03/18/2005 9:39 PM, Reuters
Anastasia Tsioulcas


Fans of Radiohead take their love of the band very seriously. Classical pianist Christopher O'Riley, however, has taken his admiration further.

O'Riley has recorded two full albums of Radiohead transcriptions for solo piano. His latest CD, "Hold Me to This," will be released by Harmonia Mundi's World Village imprint April 12. The new album, which follows 2003's "True Love Waits" (released on Sony Classical Odyssey), features many of the band's B-sides and rarities.

"I'm not arranging these songs just to have arranged them," says O'Riley, who also hosts the Public Radio International syndicated show "From the Top," which showcases young classical musicians from across the United States. "I'm doing the best I can to approximate the energy of a full rock band. And that's really always been part of the conceit and the seduction of piano reductions or arrangements of any kind of music. That possible range of color, and vitality, is the same thing that drives, say, Liszt's transcriptions of the Beethoven symphonies."

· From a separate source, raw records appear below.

First-principles data

## orthorhombic Sr8S2TeSe5 in Immm
HSEsol results
remark: doubtful: it includes the strain energy of another functional's geometry
Sr4SSe3–Sr4STe3 mixing energy (Cmmm endmembers as reference): 5.473 meV atom⁻¹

Simulation summary

## CuBiSeTe, atomically thin sheet
PBEsol+D3 results
theoretical widest gap in the density of states around E$_{F}$: 0.206 eV
theoretical energy separation between the highest filled and lowest empty states: 0.206 eV

## ordered W$_{0.25}$Mo$_{0.75}$S$_{0.75}$Te$_{1.25}$ (Pm), neutral S vacancy ($\mathrm{V_{S}}$) (site 2 of 3), simulation box of 24 atoms
hybrid DFT (HSE06) results
theoretical widest gap in the density of states around E$_{F}$: 0.575 eV
theoretical energy separation between the highest filled and lowest empty states: 0.575 eV

## MgZn$_{2}$Te$_{3}$ (P2$_{1}$)
SG4 results
theoretical widest gap in the density of states around E$_{F}$: 1.550 eV
theoretical energy separation between the highest filled and lowest empty states: 1.550 eV

## NaBGeO$_{4}$ (I-4)
OFR2 results
theoretical widest gap in the density of states around E$_{F}$: 4.618 eV
theoretical energy separation between the highest filled and lowest empty states: 4.618 eV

Calculated properties

monoclinic Cu₂ZnGeSe₃Te in Cm by PET-OMat-S (machine-learned potential) => ΔHf -0.31 eV per atom
tetragonal Fr₂KH₃ in I4/mmm by DFT (PBEsol) => Debye characteristic temperature from elastic data 143.7 K
tetragonal Na₂Mg₂PAs in P4mm by r2SCAN meta-GGA => computed E_gap 1.99 eV
L10 TiAl by PET-MAD-S 1.6 (machine-learned potential) => mean atomic volume 16.1 Å³ per atom
Nb3Au in Pm-3n, +3% biaxial strain in the (111) plane, other dimensions held by HISS => computed E_gap 0.00 eV; vs experiment: unstrained Nb3Au (Pm-3n): band gap 0 eV (a metal, no gap)
cubic Mn₃Si in Pm3̄m by HISS => electronic density of states near the Fermi level (within about 0.2 eV) 0.476 states/eV per atom, near-EF spin polarization -46.74 %, largest on-site spin moment 4.466 μB; vs experiment: Mn3Si (DO3, Fm-3m): ordered moment 1.72 μB (for Mn, B site)
monoclinic Ag₂Al₂SSe₃ in C2 by r2SCAN meta-GGA => ΔHf -0.79 eV per atom
orthorhombic Na₂Pd₃O₄ in Immm, +2% uniaxial strain along [001] by optB88-vdW => computed smallest valence-to-conduction band gap at the same k-point 0.292 eV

InZr3C [No. 221], neutral missing In atom, supercell of 40 atoms by OFR2 -> DOS within ~0.4 eV of E_F 0.608 states/eV per atom
Sn2S3Te [Pmc21], sheet, 2 layers by rVV10 -> DOS within ~0.2 eV of E_F 0.219 states/eV per atom
Au3Mn [No. 194], (0001) face, t_film = 4.7 Å by DFT (PBEsol) (remark: not the ground state) -> DOS within ~0.2 eV of E_F 0.355 states/eV per atom, maximum atom-resolved spin moment 4.239 μ_B
Al5WNbTi [No. 123], Ta-for-W substitution, site fraction 1/4 by r2SCAN meta-GGA -> energy of substitution -1.02 eV
Ir2Zr [No. 141] by r²SCAN+SOC -> DOS within ~0.4 eV of E_F 0.610 states/eV per atom
AgCu8 [R-3] by DFT (PBEsol) -> elastic stiffness c33 264.6 GPa, elastic stiffness c44 44.58 GPa, Poisson's ratio ν_H in the Hill approximation 0.366, longitudinal sound speed in the polycrystalline material 4.843 km/s, S-wave velocity of the polycrystalline material 2.225 km/s, θ_D from the mean sound velocity 326.4 K
BiKSe2 [No. 160], (11-20) face, t_film = 4.2 Å by HSE06 hybrid DFT -> electron affinity χ 2.16 eV
SnRu2Cr [No. 166] by revTPSS (remark: doubtful: the average over energy may be far from the value at the Fermi level itself, and can even change the other way) -> DOS within ~0.4 eV of E_F 0.386 states/eV per atom
Bi2MgF12 [No. 2] by PET-MAD-S 1.6+D3(BJ) (machine-learned potential) -> VRH shear modulus G 19.46 GPa, E_VRH 46.41 GPa, Poisson's ratio ν_H in the Hill approximation 0.192
RhNiCu4 [P4/mmm], (110) surface, 3.6 Å film by PBEsol+SOC -> net spin moment 0.14 Bohr magnetons per atom
Pb5Mg2S7 [No. 12], Sb-for-S substitution (site 1 of 4), site fraction 1/21 by DFT-LDA (remark: doubtful) -> total magnetic moment per cell 0.082 μ_B, maximum atom-resolved spin moment 0.012 μ_B
RhHfSi [No. 62] by rSCAN -> DOS within ~0.4 eV of E_F 0.582 states/eV per atom
GaIn2NaI4 [No. 10], neutral antisite I on the Na sublattice, supercell of 32 atoms by WC -> computed energy separation between the highest filled and lowest empty states 0.000 eV
Zr3Mo3N4 [R32], neutral H interstitial, 40-atom cell by DFT (PBEsol) -> DOS within ~0.4 eV of E_F 0.505 states/eV per atom
Mo6W5V [No. 71], Re-for-Mo substitution (next to 2 V and 6 W), site fraction 1/12 by HSE06 hybrid DFT -> energy of substitution -0.36 eV
tetragonal rutile vanadium dioxide, Si-for-O substitution, doped with 12.5% silicon by r2SCAN meta-GGA (remark: doubtful: the cells may differ in a second way, such as a distortion that only some of them made, so their differences needn't come from the stated change) -> DOS within ~0.4 eV of E_F 0.328 states/eV per atom, spin polarization P close to the Fermi level 99.63 %, total magnetic moment per cell 8 μ_B, maximum atom-resolved spin moment 2.036 μ_B
ordered Sn0.5Ge0.25Si0.25 [No. 164], (10-10) face, 11.0-Å-thick slab passivated with hydrogen by HSE12s (remark: doubtful: this k-mesh is coarse for a metal) -> vacuum work function 4.13 eV
Sn2Ge3Se2Te3 [R3m], neutral Ge vacancy (site 3 of 3), 40-atom cell by HSE06 hybrid DFT -> computed widest DOS gap near the Fermi level E_F 0.455 eV, computed energy separation between the highest filled and lowest empty states 0.000 eV
ZnPt4SrSb [No. 2], neutral missing Pt atom (site 2 of 4), vs. pure elements, 42 atoms/cell by r²SCAN+SOC (remark: doubtful: it includes the strain energy of another functional's geometry) -> formation energy E_f 1.98 eV
rock-salt indium phosphide, Te-for-P substitution, site fraction 1/27 by r2SCAN meta-GGA (remark: doubtful) -> DOS within ~0.4 eV of E_F 0.373 states/eV per atom
r-Al2Ti, Mg-for-Ti substitution, doped with 12.5% magnesium by MS1 -> DOS within ~0.4 eV of E_F 0.415 states/eV per atom
M'-ytterbium tantalate, (010) face, t_film = 16.0 Å by r2SCAN meta-GGA (remark: 4f levels left out) -> electron affinity χ 3.44 eV
CoIrSr2Si2 [No. 115], Pt-for-Ir substitution, site fraction 1/4 by r2SCAN meta-GGA -> DOS within ~0.4 eV of E_F 0.480 states/eV per atom
TaV2W3 [P4/mmm], neutral V vacancy, 24-atom cell by HSE03 -> DOS within ~0.4 eV of E_F 0.735 states/eV per atom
First-principles data

RbVTeO6 [P1]
functional: r2SCAN
static εr: 38.8

double perovskite Ba2SmTaO6 [I4/m, no. 87]
functional: r2SCAN
static εr: 38.3
experiment: Ba2SmTaO6 (phase not stated): static permittivity 38 (ceramic, microwave frequency)

α-ZrNI [Pmmn]
functional: r2SCAN+D4
static εr: 15.5

tetragonal SrTh2N2F4 [I4/mmm, no. 139]
functional: r2SCAN+rVV10
static εr: 14.4

orthorhombic Be(N3)Cl [Pmma, no. 51]
functional: r2SCAN+rVV10
static εr: 4.9

rhombohedral CdGaSbS [R3m, no. 160]
functional: r2SCAN+rVV10
static εr: 12.2

orthorhombic SnO [Pmc2_1, no. 26]
functional: r2SCAN+rVV10
static εr: 13.5
experiment: SnO (tP4, P4/nmm): static permittivity 9.72

PaPS [P21/c]
functional: r2SCAN+rVV10
static εr: 33.9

Computed values

pristine Cu(111), H2O adsorbed on a full inhibitor layer of aniline (bound by aniline → C6H6N* + ½ H2; 5.4 per nm²), A = 1.48 nm² per cell; r2SCAN+rVV10 (remark: the reference surface relaxed to a lower form); minimum O(molecule)–Cu(surface) distance 2.04 Å; minimum O(molecule)–H(surface) distance 2.22 Å; net QTAIM (Bader) charge of the adsorbed species 0.00 e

Calculated properties

Crystal; Space group; Case; observed; Theory; Remark; Mean electron effective mass [electron masses]
GeSc2TiO6; R3; -; -; r²SCAN; doubtful; 2.53
MoTe₈W₃; P6̄m2; +3% equibiaxial strain in (0001); -; rev-vdW-DF2; -; 0.73
Ca₂H₄MgO₁₀P₂; P1̄; -1% equibiaxial strain in (001); -; GGA-PBEsol; -; 0.48
MoS₂Se₂W; Pm; -1.5% equibiaxial strain in (001); -; r²SCAN; doubtful; 0.53
Li₂O₃Ti; C2/c; -1.6% equibiaxial strain in (001); -; GGA-PBE; -; 1.00
S₅Ta₂; Pbam; -; -; GGA-PBE; -; 0.39
BrHg; I4/mmm; -; -; rev-vdW-DF2; -; 0.32
BiLi₂NbO₆; R3̄; -; -; PBE+U; -; 0.97
Ba₄NaOSb₃; I4/mcm; -; -; GGA-PBEsol; -; 0.46
CuI; P3m1; -; CuI (F-43m): electron mass = 0.3 m_e (quoted handbook value); PBE+D3; -; 0.23
CdMg₅O₆; P2/m; -; -; RPBE; -; 0.31
Ba₂GeS₄Sn; -; nanosheet; -; vdW-DF-cx; -; 0.28
Al₃O₆Y; R3; -; -; GGA-PBE; -; 0.41
AuBiO₈Te₂; P2; -; -; GGA-PBEsol; -; 0.71
K3SI; R3; -; -; GGA-PBE; -; 0.38
Ba2ZrSnO6; P4/mmm; -; -; GGA-PBEsol; -; 0.31
GaN₆Sc₂Y₃; P3m1; +1.6% equibiaxial strain in (112̄0); -; PW91; -; 0.24
Hf₂KLaO₆; P4/mmm; -; -; PW91; -; 0.63
CaCH₂O₃Cl; C2/m; -2% equibiaxial strain in (001); -; LDA; doubtful; 2.75
YTaO4; P-4m2; at 1.5 GPa; -; GGA-PBEsol; doubtful; 0.65
K5PS4Cl2; Amm2; on the lattice of Ag5PS4Cl2; -; revPBE; -; 1.10
BaO₆SrTi₂; P4/mmm; lattice parameters set to BaSrHf₂O₆ values; -; revPBE; -; 0.66
GaInO₃ II; -; -; -; r²SCAN; -; 0.22
matlockite-type BaClF; -; -; -; optB88-vdW; -; 0.57
AlGaInN₃; Cm; +1.5% equibiaxial strain in (001); -; GGA-PBEsol; -; 0.15
AlAs₈B₇; Fmm2; -; -; r2SCAN+D3(BJ); -; 0.30
CdMgO₈Si₂Zn₂; C2; -1.5% (010) biaxial strain, out-of-plane dimension fixed; -; SCAN; -; 0.36
Ba₃Pb₃S₁₆Ta₄; C2/m; -; -; GGA-PBE; -; 1.00
Ge₃N₈Si₃; P6̄; -; -; GGA-PBEsol; -; 0.36
Cd₄S₃Se; P4̄3m; uniaxially strained by -2% along [110]; -; GLLB-SC; -; 0.14
InN₃ScY; Cmmm; -; -; GGA-PBE; -; 0.10
BaCaF₄; R3̄m; -; -; GGA-PBE; -; 0.51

Formula & Theory & Energy of the nonpolar reference structure relative to the polar phase [meV/atom] \\
\hline
27R-SiC & r²SCAN & 641 \\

Computed values

Nd2NiPd (Pnma), (010) surface
functional: RPBE
energy of carbon adsorption with the revised Perdew–Burke–Ernzerhof (RPBE) functional: 2.18 eV

(001) Bi2NiEr2 surface (P-4m2)
functional: RPBE
energy of carbon adsorption with the revised Perdew–Burke–Ernzerhof (RPBE) functional: 3.97 eV
E_ads of CH3 (RPBE): 1.18 eV
ΔE_C* − ΔE_CH3* from RPBE: 2.79 eV

(100) RhGeP surface (P21/c)
functional: RPBE
energy of carbon adsorption with the revised Perdew–Burke–Ernzerhof (RPBE) functional: 3.90 eV
E_ads of CH3 (RPBE): 0.60 eV
ΔE_C* − ΔE_CH3* from RPBE: 3.29 eV

(13-1) Ni5V surface (C2/m)
functional: RPBE
energy of carbon adsorption with the revised Perdew–Burke–Ernzerhof (RPBE) functional: 2.22 eV
energy of oxygen adsorption with the revised Perdew–Burke–Ernzerhof (RPBE) functional: -0.86 eV
RPBE adsorption energy difference E_ads(C) − E_ads(O): 3.08 eV

(100) RhNiSb2Te2 surface (P21)
functional: RPBE
energy of carbon adsorption with the revised Perdew–Burke–Ernzerhof (RPBE) functional: 4.18 eV

(001) Bi2Pt6P surface (I4/mmm)
functional: RPBE
energy of carbon adsorption with the revised Perdew–Burke–Ernzerhof (RPBE) functional: 3.54 eV
E_ads of CH3 (RPBE): 1.12 eV
ΔE_C* − ΔE_CH3* from RPBE: 2.42 eV

(210) NiMoSi surface (Pnma)
functional: RPBE
energy of carbon adsorption with the revised Perdew–Burke–Ernzerhof (RPBE) functional: 2.30 eV
energy of oxygen adsorption with the revised Perdew–Burke–Ernzerhof (RPBE) functional: -0.62 eV
RPBE adsorption energy difference E_ads(C) − E_ads(O): 2.92 eV

(001) Rh2YGe2 surface (I4/mmm)
functional: RPBE
energy of carbon adsorption with the revised Perdew–Burke–Ernzerhof (RPBE) functional: 3.09 eV
E_ads of CH3 (RPBE): 0.63 eV
ΔE_C* − ΔE_CH3* from RPBE: 2.45 eV

(210) InRhLu surface (Pnma)
functional: RPBE
energy of carbon adsorption with the revised Perdew–Burke–Ernzerhof (RPBE) functional: 3.13 eV

(112) SnPbAgPtLa surface (P4/nmm)
functional: RPBE
remark: relaxed again to a volume 8% larger than its try's
energy of carbon adsorption with the revised Perdew–Burke–Ernzerhof (RPBE) functional: 3.39 eV
E_ads of CH3 (RPBE): 1.09 eV
ΔE_C* − ΔE_CH3* from RPBE: 2.31 eV

(21-1) InPt2Pd2 surface (C2/m)
functional: RPBE
energy of carbon adsorption with the revised Perdew–Burke–Ernzerhof (RPBE) functional: 2.35 eV

(112) Zn2IrNi2 surface (C2/m)
functional: RPBE
energy of carbon adsorption with the revised Perdew–Burke–Ernzerhof (RPBE) functional: 2.12 eV

MgPd2 (Pnma), (210) surface
functional: RPBE
energy of carbon adsorption with the revised Perdew–Burke–Ernzerhof (RPBE) functional: 2.64 eV

(111) AuCu6Rh surface (Fm-3m)
functional: RPBE
energy of carbon adsorption with the revised Perdew–Burke–Ernzerhof (RPBE) functional: 2.63 eV

Pd6Si2P (P-62m), (11-21) surface
functional: RPBE
energy of carbon adsorption with the revised Perdew–Burke–Ernzerhof (RPBE) functional: 3.33 eV
E_ads of CH3 (RPBE): 0.63 eV
ΔE_C* − ΔE_CH3* from RPBE: 2.70 eV

(010) NiVB surface (Cmcm)
functional: RPBE
energy of carbon adsorption with the revised Perdew–Burke–Ernzerhof (RPBE) functional: 1.34 eV
energy of oxygen adsorption with the revised Perdew–Burke–Ernzerhof (RPBE) functional: -0.60 eV
RPBE adsorption energy difference E_ads(C) − E_ads(O): 1.95 eV

(0001) CuCo2Ge surface (P-3m1)
functional: RPBE
energy of carbon adsorption with the revised Perdew–Burke–Ernzerhof (RPBE) functional: 4.59 eV
E_ads of CH3 (RPBE): 1.09 eV
ΔE_C* − ΔE_CH3* from RPBE: 3.51 eV

(001) InPd2La2 surface (P4/mbm)
functional: RPBE
energy of carbon adsorption with the revised Perdew–Burke–Ernzerhof (RPBE) functional: 1.83 eV

(101) ZnRhLa surface (Pnma)
functional: RPBE
energy of carbon adsorption with the revised Perdew–Burke–Ernzerhof (RPBE) functional: 2.40 eV

EuCuP (P63/mmc), (0001) surface
functional: RPBE
energy of carbon adsorption with the revised Perdew–Burke–Ernzerhof (RPBE) functional: 3.53 eV

(001) Pt3PaGe surface (P4mm)
functional: RPBE
energy of carbon adsorption with the revised Perdew–Burke–Ernzerhof (RPBE) functional: 3.03 eV

(101) Re3Nd2Si5 surface (P4/mnc)
functional: RPBE
energy of carbon adsorption with the revised Perdew–Burke–Ernzerhof (RPBE) functional: 2.25 eV
energy of oxygen adsorption with the revised Perdew–Burke–Ernzerhof (RPBE) functional: -1.77 eV
RPBE adsorption energy difference E_ads(C) − E_ads(O): 4.02 eV

(010) Ga5Rh4 surface (C2/m)
functional: RPBE
energy of carbon adsorption with the revised Perdew–Burke–Ernzerhof (RPBE) functional: 3.23 eV
E_ads of CH3 (RPBE): 0.98 eV
ΔE_C* − ΔE_CH3* from RPBE: 2.24 eV

ErNiBC (P4/nmm), (001) surface
functional: RPBE
energy of carbon adsorption with the revised Perdew–Burke–Ernzerhof (RPBE) functional: 2.38 eV
energy of oxygen adsorption with the revised Perdew–Burke–Ernzerhof (RPBE) functional: -0.35 eV
RPBE adsorption energy difference E_ads(C) − E_ads(O): 2.73 eV

(100) Mo2As3 surface (C2/m)
functional: RPBE
energy of carbon adsorption with the revised Perdew–Burke–Ernzerhof (RPBE) functional: 3.20 eV
energy of oxygen adsorption with the revised Perdew–Burke–Ernzerhof (RPBE) functional: 0.70 eV
RPBE adsorption energy difference E_ads(C) − E_ads(O): 2.49 eV

(0001) AgEuP surface (P63/mmc)
functional: RPBE
energy of carbon adsorption with the revised Perdew–Burke–Ernzerhof (RPBE) functional: 3.72 eV

(013) Ni3Co5Si4 surface (Pm)
functional: RPBE
energy of carbon adsorption with the revised Perdew–Burke–Ernzerhof (RPBE) functional: 2.02 eV
energy of oxygen adsorption with the revised Perdew–Burke–Ernzerhof (RPBE) functional: -0.30 eV
RPBE adsorption energy difference E_ads(C) − E_ads(O): 2.32 eV

SmPd2Au3 (Imm2), (011) surface
functional: RPBE
energy of carbon adsorption with the revised Perdew–Burke–Ernzerhof (RPBE) functional: 4.31 eV
E_ads of CH3 (RPBE): 0.98 eV
ΔE_C* − ΔE_CH3* from RPBE: 3.33 eV

(101) Sn2AgPtLa surface (P4/nmm)
functional: RPBE
energy of carbon adsorption with the revised Perdew–Burke–Ernzerhof (RPBE) functional: 3.07 eV
E_ads of CH3 (RPBE): 0.93 eV
ΔE_C* − ΔE_CH3* from RPBE: 2.15 eV

(131) CuRhNdGe2 surface (Cmme)
functional: RPBE
energy of carbon adsorption with the revised Perdew–Burke–Ernzerhof (RPBE) functional: 3.16 eV
E_ads of CH3 (RPBE): 0.90 eV
ΔE_C* − ΔE_CH3* from RPBE: 2.26 eV

(013) NiCoSi surface (Pnma)
functional: RPBE
energy of carbon adsorption with the revised Perdew–Burke–Ernzerhof (RPBE) functional: 2.27 eV
energy of oxygen adsorption with the revised Perdew–Burke–Ernzerhof (RPBE) functional: -0.16 eV
RPBE adsorption energy difference E_ads(C) − E_ads(O): 2.43 eV

Ni3B (Pnma), (011) surface
functional: RPBE
energy of carbon adsorption with the revised Perdew–Burke–Ernzerhof (RPBE) functional: 2.10 eV
energy of oxygen adsorption with the revised Perdew–Burke–Ernzerhof (RPBE) functional: -0.11 eV
RPBE adsorption energy difference E_ads(C) − E_ads(O): 2.21 eV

"Hold Me to This" isn't O'Riley's only new Radiohead project; the pianist is also publishing all the arrangements he has recorded on both of his transcription albums in a striking LP-size book (available through his Web site, christopheroriley.com).

"It's an incredibly beautiful book," O'Riley raves. "It's really a collaboration with Steve Byram, who designed the package for both of my Radiohead discs; for this book, he created incredible art for every page. I think it will be attractive as a work of art on its own."

O'Riley's tastes are famously diverse, and his repertoire ranges from Beethoven to new music by Aaron Jay Kernis to collaborations with tango pianist Pablo Ziegler. "I've continually been writing arrangements," O'Riley says. "I'm not just doing Radiohead, but also other artists. Right now, I'm hard at work at a lot of Elliott Smith 's songs. The common thread is what sends chills down my spine.

"There are two qualities in particular that really get me excited: harmony and texture," O'Riley notes. "In the Shostakovich Preludes and Fugues I'm currently playing, for example, it's the fugal texture that gets under my skin. In Radiohead, each band member contributes one integral part of the puzzle in every song, which is a very contrapuntal way of making music. That, in turn, is part of what makes Radiohead so attractive for piano arrangements," he adds. "The varied texture means that you have different threads to pull together."

In fact, O'Riley has been pairing the Shostakovich with Radiohead in his live performances. He says that with this kind of genre fluidity, playing each style undoubtedly influences the other in his work.

"Given that classical music involves a very wide repertoire and a very broad vocabulary of compositional material," he muses, "that background informs everything I play in a very good way. In turn, the Radiohead stuff encourages the spontaneity and kineticism of my performances. It's definitely a two-way street."